We are going to study the dataset hours
using the techniques described in Chapter 3 of Cryer and Chan, following Problems 3.4 and 3.10 closely.
library(TSA)
## Loading required package: leaps
## Loading required package: locfit
## locfit 1.5-9.1 2013-03-22
## Loading required package: mgcv
## Loading required package: nlme
## This is mgcv 1.8-7. For overview type 'help("mgcv-package")'.
## Loading required package: tseries
##
## Attaching package: 'TSA'
##
## The following objects are masked from 'package:stats':
##
## acf, arima
##
## The following object is masked from 'package:utils':
##
## tar
# Load the data.
hours <- read.table("http://homepage.divms.uiowa.edu/~kchan/TSA/Datasets/hours.dat",
header=T)
As described in the text, the dataset contains monthly values of the average hours worked per week in the U.S. manufacturing sector for July 1982 through June 1987. Our first step is to plot the series with monthly plotting symbols.
hours <- ts(hours$hours, start=c(1982, 7), frequency=12)
plot(hours,
main="Average Hours Worked Per Week\nin the U.S. manufacturing sector",
ylab="Hours")
# Append monthly plotting symbols.
points(as.vector(time(hours)), hours, pch=as.vector(season(hours)))
For simplicity, consider only linear trend and quadratic trend.
linear_time_trend <- lm(hours ~ time(hours))
# Regression output.
summary(linear_time_trend)
##
## Call:
## lm(formula = hours ~ time(hours))
##
## Residuals:
## Min 1Q Median 3Q Max
## -1.03634 -0.24446 -0.03871 0.34405 1.11314
##
## Coefficients:
## Estimate Std.
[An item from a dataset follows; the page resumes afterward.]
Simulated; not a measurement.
{"formula": "KTiS2", "space_group": "R3m", "property": "orbital make-up of the electronic states", "method": {"name": "r²SCAN, with Löwdin's projections of the states", "program": "our DFT code", "known_error": "In our tests on 61 crystals, our DFT code and VASP agreed within 0.05 eV on a centre and 1 point on a share nine times in ten, but another choice of orbitals often changes a share by 10 to 60% of itself, and typically moves a centre by 0.1 eV, or by 0.3 for an early metal's d and 0.7 for a metal's p."}, "notes": ["Our DFT code projects the states on free atoms' orbitals, made orthogonal by Löwdin's method, and our own script averages over energy, so counts and shares are approximate.", "A shell's centre is the mean energy of the middle 80% of its filled states, over all its element's atoms, and its marks are the means around their 10% and 90% points. Its count includes its share of the bonds, so a formally empty shell has one too.", "Energies are from the Fermi level, and states are counted down to −17 eV. A shell may have gaps between its marks, so its centre is a mean and needn't be a level. Weight in a distant band can pull a mark far out, and the centre too.", "Densities of states are of both spins, and are converged to about 5%, except beside narrow peaks and in dips. Those at the Fermi level are averaged over about 0.1 eV, so beside a steep edge they take in its tail.", "The empty d shell of K isn't projected on, though those of Ca, Sr and Ba are. So the other atoms' figures take in part of that weight, and can read up to about a fifth higher than they would beside one of those three.", "The rest of the states lies in shells that aren't named, such as most elements' outer s, or in no orbital, as between the atoms. Most metals' empty p shells aren't projected on, so their neighbours' counts and shares take in part of that weight.", "The remaining notes are on the crystal's structure and ground state.", "A real form can lie above another if it is made at high pressure or temperature. DFT can also misrank two forms, as r²SCAN puts rutile above anatase, and hcp Co above bcc.", "Without a U, r²SCAN can turn an insulating sulfide or selenide with moments into a metal, as r²SCAN did GaV₄S₈ in our tests, though most such metals had no gap in HSE06 either.", "r²SCAN can give a metal moments that are too large, or that the real one lacks, and can choose the wrong order."], "caution": "The crystal's structure or ground state is in some doubt; see the notes after the results.", "values": {"filled_shells": {"K 3p": {"electrons_per_atom": 6.0, "centre_eV": -15.39, "lower_mark_eV": -15.7, "upper_mark_eV": -14.9}, "Ti 3d": {"electrons_per_atom": 2.6, "centre_eV": -2.93, "lower_mark_eV": null, "upper_mark_eV": -0.2}, "S 3p": {"electrons_per_atom": 4.9, "centre_eV": -3.89, "lower_mark_eV": -5.3, "upper_mark_eV": -2.5}}, "states_at_the_fermi_level_per_eV_per_atom": 0.29, "mean_states_per_eV_per_atom_in_ranges_from_the_fermi_level": {"−1.5 to 0 eV": 0.17, "−0.3 to 0 eV": 0.34, "0 to 0.3 eV": 0.32, "0 to 1.5 eV": 0.58}, "shares_at_the_fermi_level_percent": {"Ti 3d": 83, "S 3p": 13, "the rest": 3}, "states_at_the_fermi_level_per_eV_per_atom_of_its_element": {"Ti 3d": 0.96, "S 3p": 0.076}}, "structure": {"cell": {"a": 3.639, "c": 22.005}, "sites": [["K", "3a", 0, 0, 0], ["Ti", "3a", 0, 0, 0.1689], ["S", "3a", 0, 0, 0.5646], ["S", "3a", 0, 0, 0.7725]], "relaxed_in": "r²SCAN", "starting_structure": "a calculated one from the Materials Project"}, "ground_state": {"method": "r²SCAN", "program": "our DFT code", "energy_above_hull_meV_per_atom": 48, "magnetic_order": "ferromagnetic", "kind_of_order_is_decided_in_this_method": false}, "notes_on_the_results": {"notes": ["Part of Ti 3d lies far down, among the s bands, which pull its lower mark down to −7.4 eV, so that isn't given as a value.", "Within 1.5 eV of the Fermi level the density of states, per eV and atom and averaged over about 0.1 eV, is highest (1.13) at +0.75 eV. It stays above half of that from +0.28 to +0.93 eV. Unaveraged, it is under 0.002, as in a gap or a very light band, from about −1.61 to −0.81 eV.", "The remaining notes are on the crystal's structure and ground state.", "Another structure of this formula, one from the Materials Project in space group R-3m, lies 14 meV per atom below the crystal.", "The magnetic order is undecided, since the lowest states are too close to rank with confidence.", "The Ti ions lie on a symmetry axis and, by a rough count from the net moment, may have their d level partly filled, and no run started from a Jahn–Teller distortion that alternates from ion to ion. So r²SCAN could have missed a gap that needs such a distortion, or an order of the orbitals or charges."]}, "run_times": {"this_property": ["Our DFT code, r²SCAN single point with density of states (4 atoms, 11×11×11 k-mesh, 21×21×21 k-mesh for the density of states, spin-polarised): 40 s on 16 vCPUs (AMD EPYC)."]}}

Error t value Pr(>|t|)
## (Intercept) -556.31190 86.31998 -6.445 2.49e-08 ***
## time(hours) 0.30062 0.04349 6.913 4.11e-09 ***
## ---
## Signif. codes: 0 '***' 0.001 '**' 0.01 '*' 0.05 '.' 0.1 ' ' 1
##
## Residual standard error: 0.4861 on 58 degrees of freedom
## Multiple R-squared: 0.4517, Adjusted R-squared: 0.4423
## F-statistic: 47.79 on 1 and 58 DF, p-value: 4.106e-09
# Study standardized residuals.
plot(as.vector(time(hours)), rstudent(linear_time_trend), type="l",
xlab="Time", ylab="hours", main="Residuals Versus Time (Linear Trend)")
# Append monthly plotting symbols.
points(as.vector(time(hours)), rstudent(linear_time_trend),
pch=as.vector(season(hours)))
quadratic_time_trend <- lm(hours ~ time(hours) + I(time(hours) ^ 2))
# Regression output.
summary(quadratic_time_trend)
##
## Call:
## lm(formula = hours ~ time(hours) + I(time(hours)^2))
##
## Residuals:
## Min 1Q Median 3Q Max
## -1.00603 -0.25431 -0.02267 0.22884 0.98358
##
## Coefficients:
## Estimate Std. Error t value Pr(>|t|)
## (Intercept) -5.122e+05 1.155e+05 -4.433 4.28e-05 ***
## time(hours) 5.159e+02 1.164e+02 4.431 4.31e-05 ***
## I(time(hours)^2) -1.299e-01 2.933e-02 -4.428 4.35e-05 ***
## ---
## Signif. codes: 0 '***' 0.001 '**' 0.01 '*' 0.05 '.' 0.1 ' ' 1
##
## Residual standard error: 0.423 on 57 degrees of freedom
## Multiple R-squared: 0.5921, Adjusted R-squared: 0.5778
## F-statistic: 41.37 on 2 and 57 DF, p-value: 7.97e-12
# Study standardized residuals.
plot(as.vector(time(hours)), rstudent(quadratic_time_trend), type="l",
xlab="Time", ylab="hours", main="Residuals Versus Time (Quadratic Trend)")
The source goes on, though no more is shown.